After some error check, the i get the parameter of pop(n), that is the index of the element to be popped.

if (i < 0)
    i += Py_SIZE(self);

The default element to be popped is the last one.

Then comes the difference.

  1. If you want to pop the last element, python just downsize the list by 1 (in list_resize).
  2. Else the list_ass_slice is called.

Let jump to list_resize:

static int
list_resize(PyListObject *self, Py_ssize_t newsize)
{
    PyObject **items;
    size_t new_allocated;
    Py_ssize_t allocated = self->allocated;

    /* Bypass realloc() when a previous overallocation is large enough
       to accommodate the newsize.  If the newsize falls lower than half
       the allocated size, then proceed with the realloc() to shrink the list.
    */
    if (allocated >= newsize && newsize >= (allocated >> 1)) {
        assert(self->ob_item != NULL || newsize == 0);
        Py_SIZE(self) = newsize;
        return 0;
    }
    // ...

and the macro Py_SIZE:

#define Py_SIZE(ob) (((PyVarObject*)(ob))->ob_size)

When newsize is Py_SIZE(self) - 1, obviously the allocated size is enough, so downsize the list by 1 only make the ob_size to ob_size - 1.

But what happends in list_ass_slice is more complicated.

The function is a little long, let focus on deleting the element in index i and omiting noisy code (…):

/* a[ilow:ihigh] = v if v != NULL.
 * del a[ilow:ihigh] if v == NULL.
 *
 * Special speed gimmick:  when v is NULL and ihigh - ilow <= 8, it's
 * guaranteed the call cannot fail.
 */
static int
list_ass_slice(PyListObject *a, Py_ssize_t ilow, Py_ssize_t ihigh, PyObject *v)
{
    // ...
    if (v == NULL)
        n = 0;
    else {
        // ...
    }
    // ...

    norig = ihigh - ilow;
    d = n - norig;
    // ...

    item = a->ob_item;
    /* recycle the items that we are about to remove */
    memcpy(recycle, &item[ilow], s);

    if (d < 0) { /* Delete -d items */
        memmove(&item[ihigh+d], &item[ihigh],
            (Py_SIZE(a) - ihigh)*sizeof(PyObject *));
        list_resize(a, Py_SIZE(a) + d);
        item = a->ob_item;
    }
    // ...
}

Imagine you apply pop(0) on a large list. It will move all the elements after index 0 backwards by 1 step, It is a huge cost of time!!!

So from the view of source code, pop(0) is slow, especially on a large list.
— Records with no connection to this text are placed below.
| compound | symmetry | system | functional | remark | result |
|---|---|---|---|---|---|
| the gas-phase dissociation GaCl(OH)⁻ → GaCl + OH⁻ | - | - | ωB97M-V//ωB97X-D3(BJ) | not checked against measurements | ΔE_diss(0 K) 2.99 eV |
| GaMe3 adsorbed on bare monoclinic ZrO2(-111) | - | coverage 0.75 per nm², intact | ωB97M-V//r²SCAN+rVV10 | not checked against measurements | adsorption energy (negative if bound) -1.58 eV |
| 4H-silicon carbide | P6_3mc, no. 186 | B_C center, 4H polytype, quasi-cubic (k) C site, neutral, 1 unpaired electron, 1e20 defects/cm³ | PBEsol (partly with r²SCAN force constants) + T-matrix and Boltzmann transport | the same calculation in r2SCAN missed its lab check; leaves out scattering by the defect's spin or reorientation; rough, as its electronic state depends on the k-points; the force constants are rough; sensitive to a small gap between the defect's levels | average rate of phonon scattering by defects at 2 THz from bond-stiffness changes alone 0.45 ns⁻¹; average rate of phonon scattering by defects at 3 THz from bond-stiffness changes alone 2.3 ns⁻¹; average rate of phonon scattering by defects at 4 THz from bond-stiffness changes alone 7.9 ns⁻¹; average rate of phonon scattering by defects at 6 THz from bond-stiffness changes alone 48 ns⁻¹; average rate of phonon scattering by defects at 8 THz from bond-stiffness changes alone 79 ns⁻¹; average rate of phonon scattering by defects at 12 THz from bond-stiffness changes alone 65 ns⁻¹ |
| titanium mononitride | Fm-3m, no. 225 | vacancy-mediated Ag diffusion, on Ti's site, paired with a vacancy of Ti | PBEsol on r²SCAN geometries | not checked against measurements | vacancy–solute binding energy, positive for attraction 0.03 eV |
| Cs2In3 | I4/mmm, no. 139 | r2SCAN structure | r²SCAN with spin–orbit coupling | its Fermi surface is small, so slight doping could change this greatly; it has a gap, or nearly one, in some functional, so may be no metal | average Fermi velocity 4.05 ×10⁵ m/s |
| gaseous MoO2(OMe)2 | - | name: dimethoxodioxomolybdenum | ωB97M-V//ωB97X-D3(BJ) | - | proportion of O 2p character in the vertically ionised molecular orbital 79 %; proportion of H 1s character in the vertically ionised molecular orbital 13 %; proportion of C 2p character in the vertically ionised molecular orbital 7 %; root-mean-square (RMS) radius of the orbital from which the electron is removed in vertical ionization 2.2 Å |
| TiO2 in the rutile structure with Ca on 1 of the Ti sites and H on 2 of the interstitial sites in 8 formula units | - | lowest arrangement found, stress-free, space group Cm, the ideal rutile cell's axes a ≤ b, single domain at 0 K and fixed strain | DFT (PBEsol) | the same calculation in r2SCAN+rVV10 missed its lab check; undoped rutile TiO2 comes out much too soft | smallest eigenvalue of the static dielectric tensor 29.0; intermediate principal component of the diagonalized static dielectric tensor 52.5; largest eigenvalue of the static dielectric tensor 111 |
| first intermediate in the aqueous cleavage of the Si-O bond of Si(OSiH3)F2-OSiH3 (a cluster model of SiO2) by HO2⁻ (keeping its O-O bond) | - | 3 further explicit waters, etchant at 1 mol/L, associative path; at this point: adduct | ωB97M-V/SMD//B3LYP-D4 | - | Si-O WBO (bond to leaving group) 0.65; IAO charge on the central Si atom 1.93 e; intrinsic atomic orbital (IAO) charge of the departing oxygen -1.00 e |
| Ru2Si | Pnma, no. 62 | Ru_i center | RPBE | the same calculation in r2SCAN missed its lab check on diffusion in compounds; its lowest form is Ru on Si's site plus Si interstitial | activation energy for migration along [010] 0.99 eV; E_f + E_m for diffusion along [010], stoichiometric crystal at 300 °C 4.29 eV; b-direction migration barrier E_m (reference: lowest metastable intermediate on the path) 0.33 eV; migration energy E_m (∥ c) 0.99 eV; activation energy for diffusion along c (formation + migration), stoichiometric crystal at 300 °C 4.29 eV; migration energy along c, referenced to the lowest-energy metastable state on the migration path 0.33 eV |
| pentatitanium trisilicide | P6_3/mcm, no. 193 | (10-11) face, outer planes as cut: Si/Ti/TiSi/Ti at depths of 0.0/0.1/0.4/0.8 Å | optB88-vdW//rev-vdW-DF2 | not checked against measurements | surface energy (at mid-range chemical potentials) 2.37 J/m² |
| Pca2_1 Hf0.5Zr0.5O2 (101) slab in vacuum (4 cation layers) | - | polar axis c, Hf and Zr in alternate planes, with 1 × (OH⁻ added on the positive face and H⁺ added on the negative face) per 37 Å² cell | LDA on r²SCAN+rVV10 geometries | not checked against measurements; sensitive to the arrangement of H | vacuum level difference between the polar faces (positive minus negative) -0.28 eV |
| the gas-phase dissociative electron attachment e⁻ + CH3C≡CH → C2H + CH3⁻ | - | parent molecule: propyne | ωB97M-V//ωB97X-D3(BJ) | not checked against measurements | thermodynamic threshold (T = 0 K) 5.53 eV |
| hexagonal La2O3 | P-3m1 | interstitial Ti | r2SCAN meta-GGA | this charge state isn't settled | shortest Ti–O separation, defect charge +4 1.80 Å; shortest Ti–O separation, defect charge +2 2.22 Å; shortest Ti–O separation, defect charge +1 2.29 Å; shortest Ti–O separation, defect charge -1 2.24 Å; shortest Ti–O separation, defect charge -2 2.23 Å |
| a-TiO2 with a surface OH coverage of 4.1 per nm² | - | reaction [C4H9O3P]H* + MoO2Cl2 → [C4H9O3P]MoO2Cl* + HCl at a full inhibitor layer of butylphosphonic acid (bound by BuPO3H2 + OH* → PC4H10O3* + H2O; 3.4 per nm²), 1.46 nm² cell | rev-vdW-DF2//r²SCAN+rVV10 | not checked against measurements; from a constrained structure, not a true saddle; one patch of a glass that a learned potential made; the products lie above the transition state | transition-state energy relative to the separated reactants -0.19 eV |
| rock-salt tantalum monocarbide | Fm-3m, no. 225 | B_C center | DFT (PBEsol) | not checked against measurements | Ω_rel 1.7 Å³; dE_f/dε for biaxial strain in the (001) plane, tension positive -62 meV/%; strain coefficient of the formation energy for uniaxial stress along [100], tension positive -27 meV/% |
| gas-phase dissociative electron attachment e⁻ + SbH2(NEtMe) → SbH2⁻ + NEtMe | - | - | CCSD(T)//ωB97X-D3(BJ) | not checked against measurements | thermodynamic threshold (T = 0 K) 0.72 eV |
| gas-phase dissociative electron attachment e⁻ + RhCp(C4H6) → Rh(C4H6)⁻ + Cp | - | ligand: butadiene | B2GP-PLYP-D3(BJ)//ωB97X-D3(BJ) | not checked against measurements; a ground state's spin is unsure | thermodynamic threshold (T = 0 K) 4.01 eV |
| a-InGaZnO4 model prepared by cooling at 3 K/ps | - | O atom (of a hydroxyl; neighbours Ga at 1.86 Å (which has 4 O), Zn at 1.95 Å (2 O); H at 0.993 Å; 0.99 Å from the defect) at interstitial H (charge -1; as a hydroxyl; nearest metals Ga at 2.4 Å, Zn at 2.5 Å, Ga at 2.5 Å, Zn at 2.7 Å and Zn at 2.8 Å) | LAK on r²SCAN geometries | such values missed their lab check; a learned potential made the glass; it may ionize in a larger cell; metals trap two of the electrons, and in HSE06 such forms are almost never as stable as charge +1; includes a lasting rearrangement of the glass; the sign means little, as η is near 1 | NQCC C_Q for ¹⁷O -5.94 MHz; EFG asymmetry parameter η 0.88 |
| a-HfO2 with a surface OH coverage of 6.7 per nm² | - | reaction [C4H9N]H* + HfCp(NMe2)3 → [C4H9N]Hf(C5H5)(NMe2)2* + HNMe2 (HfCp(NMe2)3 = (cyclopentadienyl)tris(dimethylamido)hafnium) at a full inhibitor layer of butylamine (bound by BuNH2 + OH* → C4H10N* + H2O; 4.2 per nm²), 1.19 nm² cell | ωB97M-V//r²SCAN+rVV10 | not checked against measurements; one patch of a glass that a learned potential made | reaction energy before product desorption, relative to the separated reactants 0.97 eV; E(separated products) − E(separated reactants) 0.70 eV |
| isolated Ir atom on a suspended pristine GaS monolayer | - | - | r²SCAN+rVV10 | not checked against measurements; a trap on the path costs more to leave | penetration barrier through the sheet from the landing site 0.38 eV |
| ruthenium aluminide | Pm-3m, no. 221 | [1-11] step on the (110) surface, unreconstructed, one layer high, from the vicinal (4 3 -1) surface with terraces 8.5 Å wide | RPBE on rescaled PBEsol geometries | the same calculation in r2SCAN+rVV10 missed its lab check | E_step per period along the step 728 meV; step energy per unit length 139.2 meV/Å |
| In at the Cu(111)/β-Si3N4(0001) coincidence interface | - | one solute atom per 0.50 nm², matched at 9:1 surface cells, rotated by 0°, Si3N4 strained by -0.3% and -0.3% | RPBE | the same calculation in r2SCAN missed its lab check; an idealized interface, with no sites tried inside the Si3N4; the conductor would break within itself first; the fracture surfaces are metastable; includes a transfer of charge that parted faces wouldn't have | effect of solute on work of separation, per solute atom, Rice-Wang (positive = cohesion-enhancing, negative = embrittling), Si3N4-side fracture surface carrying the solute -0.37 eV |
| POF3 adsorbed on the Co (0001) facet | - | - | optB88-vdW//rev-vdW-DF2 | the same calculation in rev-vdW-DF2 missed its lab check on binding energies; some starts fell apart, so it may be short-lived | Gibbs free energy change on adsorption (harmonic) at 200 °C and 10 Pa 0.74 eV; Gibbs free energy change on adsorption (harmonic) at 300 °C and 10 Pa 0.97 eV; Gibbs free energy change on adsorption (harmonic) at 400 °C and 10 Pa 1.19 eV |
| first transition state in the aqueous cleavage of the Si-N bond of Si(NH2)3-N(SiH3)2 (a cluster model of silicon nitride) by water (helped by F⁻) | - | 3 further explicit waters, etchant at 1 mol/L, associative path; at this point: Si-O forms and 2 H transfers | B3LYP-D4/C-PCM | - | interatomic distance r(Si-N) for the bond to the departing group 1.785 Å; imaginary frequency magnitude 1004 1/cm; interatomic distance r(Si-O) for the developing bond 1.869 Å; forming bond–leaving group bond angle 87 ° |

Let do a little experiment to prove this.

import time

t1 = time.time()
for i in xrange(10):
    l = range(100000)
    while l:
        l.pop()
t2 = time.time()
print t2 - t1

t1 = time.time()
for i in xrange(10):
    l = range(100000)
    while l:
        l.pop(0)
t2 = time.time()
print t2 - t1

the output on my computer is:

0.257539987564
20.3479938507

If the list get larger, memmove will cost more time, and the difference will be bigger.

So if you use a lot of pop(0) on list, use some “real” list like collections.deque instead, the list in python is something more like array.